TASK DESCRIPTION:
Give again, word for word, each line below starting at the one that contains "With DFT-PBE, we obtain for GaAl2AsSb2" and ending at the one that contains "Calculations on ordered Hf0.5Zr0.5PCl".

DATA PROVIDED:
DFT results

Calculations on CrB-type niobium monoboride with vdW-DF-C09 yield a calculated energy band gap of 0.00 eV. Experimentally, NbB (Cmcm) has a band gap of 0 eV (a metal, no gap).

Calculations on the (11-20) surface of wurtzite CdO (P63mc) (3.6 Å film) with HSEsol yield an ionization energy of 6.63 eV.

With SevenNet-l3i5+D3(BJ) (machine-learned potential), we obtain for a neutral Cd vacancy defect (Vac_Cd) (next to 3 S and 1 Se) in Cd3S2Se (No. 156) (supercell size: 24 atoms, reference: pure elements) a defect formation enthalpy ΔHf of 3.17 eV.

Calculations on intermetallic TiRhCoAl (No. 99) with DFT-PBEsol yield an elastic stiffness c13 of 154.7 GPa, an elastic stiffness c33 of 311.2 GPa, an elastic stiffness c44 of 89.47 GPa, a Hill-averaged Poisson ratio of 0.335, a polycrystalline P-wave velocity of 6.302 km s⁻¹ and a polycrystalline transverse sound velocity of 3.137 km s⁻¹.

With MACE-MPA-0 (machine-learned potential), we obtain for ordered Mg0.5Zn0.5SiO3 (No. 8) (remark: doubtful: the cell and its end members may not have kept one structure) an alloy formation enthalpy from the C2/m parent compounds MgSiO3 and ZnSiO3 of 4.982 meV per atom.

With DFT-PBEsol, we obtain for a (001)-oriented surface of CoPdGeSi (No. 4) (14.1 Å slab) a D(E) averaged from about 0.2 eV below to about 0.2 eV above EF of 0.475 states/eV per atom.

With DFT-r2SCAN, we obtain for barium metaniobate (No. 162) an elastic stiffness c33 of 91.50 GPa, an elastic stiffness c44 of 29.27 GPa, a max. Γ phonon freq. (computed cell) of 750.6 cm-1, a Hill-averaged Poisson ratio of 0.332, a polycrystalline P-wave velocity of 5.336 km s⁻¹ and a polycrystalline transverse sound velocity of 2.677 km s⁻¹.

With SevenNet-l3i5 (machine-learned potential), we obtain for the (100) surface of SrNi2As2 (I4/mmm) (6.2 Å film) a surface energy of 0.84 J/m2.

Calculations on a Ge atom occupying a Ga lattice site (Ge_Ga) (site 5 of 6) in Ga3As2Bi (No. 1) (substitution level 1/12) with DFT-PBEsol (remark: doubtful: it includes the strain energy of another functional's geometry) yield a substitution energy E_sub of 0.68 eV.

With DFT-PBE, we obtain for a (100)-oriented surface of monoclinic gallium(III) oxide (5.9 Å slab) a calculated smallest direct gap of 2.464 eV. In experiments on bulk Ga2O3 (β, C2/m), the smallest direct gap is 4.9 eV (ARPES).

With PBE+D3, we obtain for a (11-20)-oriented surface of GaAlO3 (gallium aluminum oxide) (No. 161) (7.3 Å slab) (remark: doubtful: it includes the strain energy of another functional's geometry) a surface energy of 2.04 J/m2.

Calculations on a (110)-oriented surface of intermetallic CoAgAl2 (No. 123) (8.1 Å slab) with DFT-PBE (remark: doubtful: it includes the strain energy of another functional's geometry) yield a surface energy of 1.33 J/m2.

Calculations on a Br atom occupying a Se lattice site (Br_Se) (site 2 of 6) in a sheet of ordered Zr0.75Hf0.25Se2 (substitution level 1/24) with PET-MAD-S 1.6 (machine-learned potential) yield a substitution energy E_sub of -0.21 eV.

With HSE06@PBE, we obtain for a (010)-oriented surface of tantala (No. 65) (13.0 Å slab) a calculated energy band gap of 2.79 eV. In experiments on bulk Ta2O5 (Amm2), the band gap is 4.0 eV (powder, diffuse reflectance).

With DFT-PBEsol, we obtain for the (010) surface of HfZr2CN2 (Imm2) (9.1 Å film) a D(E) averaged from about 0.2 eV below to about 0.2 eV above EF of 0.220 states/eV per atom.

Calculations on ordered SrCaSn0.75Ge0.25 (No. 6) with RPBE+D3 yield a reciprocal of the direction-averaged inverse hole effective mass of 0.368 m0.

With DFT-r2SCAN, we obtain for YInScAlO6 (No. 146) a calculated energy band gap of 4.11 eV.

With DFT-PBE, we obtain for GaAl2AsSb2 (No. 156) (remark: without LO-TO splitting) a highest optical phonon frequency at Γ of 340 cm-1.

Calculations on a (110)-oriented surface of intermetallic MgCuSn (No. 216) (8.7 Å slab) with DFT (LDA) yield a work function Φ of 4.49 eV.

With SevenNet-l3i5+D3(BJ) (machine-learned potential), we obtain for ordered Al0.5In1.5PO5 (No. 1) a bulk modulus B0 of 65 GPa.

With HSE03, we obtain for a 2D sheet of 2H-molybdenum ditelluride (No. 194) (1 layer thick) a calculated energy band gap of 1.35 eV. Experimentally, MoTe2 (P63/mmc) has an optical gap of 1.1 eV (monolayer, direct).

With DFT-PBE, we obtain for a neutral Sb antisite on the S site (Sb_S) (site 1 of 4) in KSbP2S7 (No. 5) (supercell size: 33 atoms, reference: pure elements) a defect formation enthalpy ΔHf of 1.71 eV.

With PBE+D3(BJ), we obtain for TaWS4 (P-6m2) (under +1% of biaxial strain in the (0001) plane) a D(E) averaged from about 0.4 eV below to about 0.4 eV above EF of 0.333 states/eV per atom.

Calculations on ordered Hf0.5Zr0.5PCl (No. 6) with PET-OMat-S+D3(BJ) (machine-learned potential) yield a polycrystalline shear modulus in the Voigt-Reuss-Hill approximation of 21.91 GPa, a modulus of elasticity (Hill average) of 53.95 GPa and a Hill-averaged Poisson ratio of 0.232.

DFT-LDA gives ordered Ge0.75Si0.25 (space group P21/m) ((001) biaxial strain, ε = -1%) a lowest zone-centre optic mode frequency (negative when imaginary) of 53.17 cm-1. SevenNet-0 (machine-learned potential) predicts that Mn2IrZn2PtAl2 (space group P-4m2) (remark: doubtful: it relaxed to a cell whose proportions differ from the given one's by over 8%) has a lowest zone-centre optic mode frequency (negative when imaginary) of -66.99 cm-1. SevenNet-l3i5 (machine-learned potential) gives YInCO (space group P63mc) a lowest zone-centre optic mode frequency (negative when imaginary) of 50.84 cm-1. PET-OMat-S (machine-learned potential) predicts that In2Ga2NSb3 (space group P3m1) has a lowest zone-centre optic mode frequency (negative when imaginary) of -116.6 cm-1. r2SCAN+rVV10 gives TiVS2Se2 (space group P-3m1) a lowest zone-centre optic mode frequency (negative when imaginary) of 34.69 cm-1. PET-OMat-S (machine-learned potential) gives InGa2Sb3N6 (space group Amm2) a lowest zone-centre optic mode frequency (negative when imaginary) of -166.1 cm-1. SevenNet-0 (machine-learned potential) predicts that Nb5Mn4Ru (space group P4/mmm) has a lowest zone-centre optic mode frequency (negative when imaginary) of 39.53 cm-1. GGA-PBEsol gives Mg2Sc2Cu (space group I4/mmm) a lowest zone-centre optic mode frequency (negative when imaginary) of 117.6 cm-1. GGA-PBEsol gives CaZn2Ga (space group R-3m) a lowest zone-centre optic mode frequency (negative when imaginary) of 29.86 cm-1. SG4 gives CsY2TlTe4 (space group P-6m2) a lowest zone-centre optic mode frequency (negative when imaginary) of 32.17 cm-1, a mean electronic dielectric constant ε∞ of 8.558 and a directionally averaged long-wavelength refractive index of 2.925. WC predicts that BaAlGe (space group P-6m2) has a lowest zone-centre optic mode frequency (negative when imaginary) of 53.74 cm-1. GGA-PBEsol gives Ti3Co5Al2 (space group P4/mmm) a lowest zone-centre optic mode frequency (negative when imaginary) of 85.78 cm-1. GGA-PBEsol gives Cs2SI2Br4 (space group I4/mmm) a lowest zone-centre optic mode frequency (negative when imaginary) of 32.02 cm-1. GGA-PBEsol gives RaCaScNbO6 (space group F-43m) a lowest zone-centre optic mode frequency (negative when imaginary) of -161.8 cm-1, a mean electronic dielectric constant ε∞ of 5.185, a directionally averaged long-wavelength refractive index of 2.277 and a linear birefringence (e-ray index minus o-ray index) of 0.000. PET-OMat-S+D3(BJ) (machine-learned potential) predicts that C3H20N4O10 (space group Fmm2) (at 4 GPa) has a lowest zone-centre optic mode frequency (negative when imaginary) of -97.30 cm-1. rVV10 gives C6H8N2 (space group P21/c) (at 4.5 GPa) a lowest zone-centre optic mode frequency (negative when imaginary) of 95.79 cm-1. PET-OMat-S (machine-learned potential) predicts that MoFe2Ni5 (space group I4/mmm) has a lowest zone-centre optic mode frequency (negative when imaginary) of 99.96 cm-1. PET-OMat-S (machine-learned potential) gives WTiNb2O8 (space group Cm) a lowest zone-centre optic mode frequency (negative when imaginary) of 102.5 cm-1. GGA-PBEsol gives La4In5Te13 (space group Pbam) a lowest zone-centre optic mode frequency (negative when imaginary) of -32.90 cm-1. r²SCAN predicts that UAsTe (space group I4/mmm) (remark: doubtful) has a lowest zone-centre optic mode frequency (negative when imaginary) of 50.97 cm-1. GGA-PBEsol gives ZrGe2O6 (space group P-31m) a lowest zone-centre optic mode frequency (negative when imaginary) of 173.3 cm-1. MACE-MPA-0 (machine-learned potential) predicts that Cr5Co (space group Cmmm) (remark: not the ground state) has a lowest zone-centre optic mode frequency (negative when imaginary) of 118.7 cm-1. GGA-PBEsol predicts that Zn3Al3Si2TaO14 (space group P321) has a lowest zone-centre optic mode frequency (negative when imaginary) of -108.2 cm-1, a mean electronic dielectric constant ε∞ of 3.796, a directionally averaged long-wavelength refractive index of 1.948 and a linear birefringence (e-ray index minus o-ray index) of 0.038. GFN1-xTB (tight binding) gives wurtzite InN (space group P63mc) (+2.25% biaxial strain in the (0001) plane, other dimensions held) a lowest zone-centre optic mode frequency (negative when imaginary) of 68.54 cm-1.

REPLY:
With DFT-PBE, we obtain for GaAl2AsSb2 (No. 156) (remark: without LO-TO splitting) a highest optical phonon frequency at Γ of 340 cm-1.

Calculations on a (110)-oriented surface of intermetallic MgCuSn (No. 216) (8.7 Å slab) with DFT (LDA) yield a work function Φ of 4.49 eV.

With SevenNet-l3i5+D3(BJ) (machine-learned potential), we obtain for ordered Al0.5In1.5PO5 (No. 1) a bulk modulus B0 of 65 GPa.

With HSE03, we obtain for a 2D sheet of 2H-molybdenum ditelluride (No. 194) (1 layer thick) a calculated energy band gap of 1.35 eV. Experimentally, MoTe2 (P63/mmc) has an optical gap of 1.1 eV (monolayer, direct).

With DFT-PBE, we obtain for a neutral Sb antisite on the S site (Sb_S) (site 1 of 4) in KSbP2S7 (No. 5) (supercell size: 33 atoms, reference: pure elements) a defect formation enthalpy ΔHf of 1.71 eV.

With PBE+D3(BJ), we obtain for TaWS4 (P-6m2) (under +1% of biaxial strain in the (0001) plane) a D(E) averaged from about 0.4 eV below to about 0.4 eV above EF of 0.333 states/eV per atom.

Calculations on ordered Hf0.5Zr0.5PCl (No. 6) with PET-OMat-S+D3(BJ) (machine-learned potential) yield a polycrystalline shear modulus in the Voigt-Reuss-Hill approximation of 21.91 GPa, a modulus of elasticity (Hill average) of 53.95 GPa and a Hill-averaged Poisson ratio of 0.232.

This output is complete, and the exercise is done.